With Western economic activity still so depressed and with unemployment in the US incredibly high, why are oil prices so elevated? The answer relates partly to China's enduring economic success. Not hamstrung by excessive debts, the Chinese economy has responded with great vigour to domestic and global policy stimulus. Its demand for oil is huge: indeed, it is the world's biggest marginal consumer. China's success, however, means that the West's energy bill continues to rise even as its own economies struggle with the arthritic pains associated with earlier excess.

Food prices are also higher than you might expect. Why? Again, there's a big emerging nation theme. As per capita incomes rise, people tend to shift from grain-based to meat-based diets. Feeding humans via animals is an expensive business: a lot more grain is required. Prices, therefore, tend to rise. For Western consumers, that implies higher prices at the supermarket.
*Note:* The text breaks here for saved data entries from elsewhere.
Ba2PbMoO6 (I4/m) by HSE06 hybrid DFT -> average volume per atom 16 A^3/atom
A15 tantalum metal by DFT (PBEsol) -> average volume per atom 18 A^3/atom; vs observed: Ta (P-421m): volume 18.34 Å³/atom (diffraction)
Pd10AlGaAs2 (I4/mmm) by HSE06 hybrid DFT -> D(E) averaged from about 0.4 eV below to about 0.4 eV above EF 0.129 states/eV per atom, Voigt–Reuss–Hill shear modulus 69.04 GPa, Young's modulus (Voigt–Reuss–Hill average) 182.3 GPa, stiffness matrix element C11 280.8 GPa, stiffness matrix element C12 101.3 GPa, stiffness matrix element C13 127.2 GPa
C6H8I4Hg2N2 (P-1) by r2SCAN+D3(BJ) (remark: doubtful) -> directional harmonic mean hole mass ⟨1/mh*⟩⁻¹ 1.417 m_0
In2SnSTe2 (P3m1), on the lattice of In2GeSTe2 by r2SCAN+SOC -> D(E) averaged from about 0.2 eV below to about 0.2 eV above EF 0.425 states/eV per atom
cubic Ba2BiTaO6 (Fm-3m), at p = 2.5 GPa by MVS -> directional harmonic mean hole mass ⟨1/mh*⟩⁻¹ 0.350 m_0
MnCu14Al (P4/mmm) by r2SCAN meta-GGA -> net magnetization 0.3 μ_B/atom
cubic perovskite strontium ferrate(IV) (Pm-3m) by PET-OMat-S (machine-learned potential) -> average volume per atom 12 A^3/atom
Hf2ZrGeO8 (Pm) by DFT (PBEsol) -> Ge-site bond length averaged over the 5 nearest neighbours 1.868 Å
NiPd5Si3 (I-4m2) by DFT (PBEsol) -> D(E) averaged from about 0.2 eV below to about 0.2 eV above EF 0.464 states/eV per atom
Au2PSe (R-3m) by HSE06 hybrid DFT -> D(E) averaged from about 0.2 eV below to about 0.2 eV above EF 0.377 states/eV per atom, Fermi-surface average of vF 8.602 10⁵ m/s
Mg2Cd3AuCu2 (C222) by SevenNet-l3i5 (machine-learned potential) -> average volume per atom 18 A^3/atom
RuCo4 (I4/m) by BEEF-vdW (remark: doubtful: it includes the strain energy of another functional's geometry) -> heat of formation 0.2 eV/atom
C32H16O6 (P2_1/c), at p = 1 GPa by r2SCAN+D3(BJ) -> distance from carbon to the furthest atom in its first coordination sphere 1.472 Å
Pb3CdSeTe3 (Cm), +1% biaxial strain in the (001) plane by r2SCAN meta-GGA -> electron effective mass m* 0.20 m_0
Na2LiNiH6 (Fm-3m) by PET-OMat-S (machine-learned potential) -> lowest optical phonon frequency at Γ (imaginary shown as negative) 177.9 1/cm
WOs3 (Pmmn) by DFT (PBEsol) (remark: without LO-TO splitting) -> ω_max(Γ) 198 1/cm
Ga4SbAs3 (P63mc) by DFT (PBEsol) -> Voigt–Reuss–Hill shear modulus 37.94 GPa, Young's modulus (Voigt–Reuss–Hill average) 94.77 GPa, stiffness matrix element C11 118.7 GPa, stiffness matrix element C12 41.51 GPa, stiffness matrix element C13 26.86 GPa, stiffness matrix element C33 138.5 GPa
LiCo2IO6 (R3) by PET-OMat-S (machine-learned potential) -> lowest optical phonon frequency at Γ (imaginary shown as negative) 184.2 1/cm
BaSrAu2S2F2 (P4mm) by vdW-DF2 -> electron effective mass m* 0.31 m_0
Hf2GaC (R3m), at 4 GPa by SCAN+rVV10 -> average volume per atom 15 A^3/atom
NbRu4Al3 (P4/mmm) by HISS -> stiffness matrix element C33 471.0 GPa, stiffness matrix element C44 108.2 GPa, Voigt-Reuss-Hill Poisson ratio ν_VRH 0.272, vL (polycrystal) 7.000 km s⁻¹, polycrystalline transverse sound velocity 3.915 km s⁻¹, θD from elastic constants 543.5 K
Al2InGa5As7Sb (Pm), +0.5% [001] uniaxial strain by MACE-MPA-0 (machine-learned potential) -> strain-induced change in total energy 0.182 meV per atom, longitudinal stress in uniaxial tension (+) or compression (−) 0.465 GPa
CaMgCo2Si2 (P-3m1) by r2SCAN meta-GGA -> heat of formation -0.4 eV/atom
MgAg2ZrSe4 (I-4), using the MgAg2TiSe4 cell parameters by HSE12s -> stiffness matrix element C13 54.97 GPa, stiffness matrix element C33 62.39 GPa, stiffness matrix element C44 10.31 GPa, Voigt-Reuss-Hill Poisson ratio ν_VRH 0.433, vL (polycrystal) 3.691 km s⁻¹, polycrystalline transverse sound velocity 1.266 km s⁻¹
dreyerite (BVO), biaxially strained by +1.2% in the (001) plane by r2SCAN meta-GGA (remark: doubtful) -> electron effective mass m* 1.45 m_0
pyrite-type lead(IV) oxide (Pa-3), +2% [111] uniaxial strain by r2SCAN meta-GGA -> strain-induced change in total energy 2.858 meV per atom, longitudinal stress in uniaxial tension (+) or compression (−) 3.764 GPa
MgAl2Se2Te2 (C2) by HSE03 -> computed Eg (direct) 2.611 eV
Sn2GePb (P-6m2) by mBEEF (remark: doubtful: it includes the strain energy of another functional's geometry) -> heat of formation 0.1 eV/atom
CdSn2Se3 (I4/mmm) by MACE-MPA-0 (machine-learned potential) -> lowest optical phonon frequency at Γ (imaginary shown as negative) 22.43 1/cm
NpSeO5, 2D form by r2SCAN meta-GGA (remark: doubtful) -> average in-plane Young's modulus of the sheet 35.98 N/m
Nb8Au (I4/mmm), biaxially strained by -1% in the (001) plane by r2SCAN meta-GGA -> D(E) averaged from about 0.2 eV below to about 0.2 eV above EF 0.857 states/eV per atom, strain-induced change in total energy 2.987 meV per atom, average in-plane stress (tensile positive) -2.663 GPa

And then there's the impact on labour markets. Outsourcing and off-shoring have become buzzwords for our times. They capture the great economic revolution of the last three or four decades, namely the huge increase in the cross-border mobility of capital. Capital can now more easily hunt out higher returns in countries with relatively low-cost labour, thanks to thawing political relations and advances in information technology. The consequence of all this is a superior allocation of capital (notwithstanding the crisis in recent years), higher levels of global economic activity but, for many Western workers, lower wages, squeezed pensions and redundancy.

It would be easy to dismiss these changes as no more than "growing pains": in the long run, we will all be better off. But, as John Maynard Keynes once famously wrote, "The long run is a misleading guide to current affairs. In the long run we are all dead. Economists set themselves too easy, too useless a task if in tempestuous seasons they can only tell us that when the storm is past the ocean is flat again."

If the G20 is to be successful, it needs to grapple full on with the struggle between the "old powers" and the "new powers". It needs to find ways of alleviating the tensions and recognising that, in some cases, there are tough choices to be made. It also needs to recognise that the baton of economic power is heading eastwards. For the West, this will be no easy task. It's now confronted with the economics of debt and the politics of envy. And, in the absence of any grip, the G20 is in danger of heading in the same direction as the League of Nations: namely into the dustbin of history.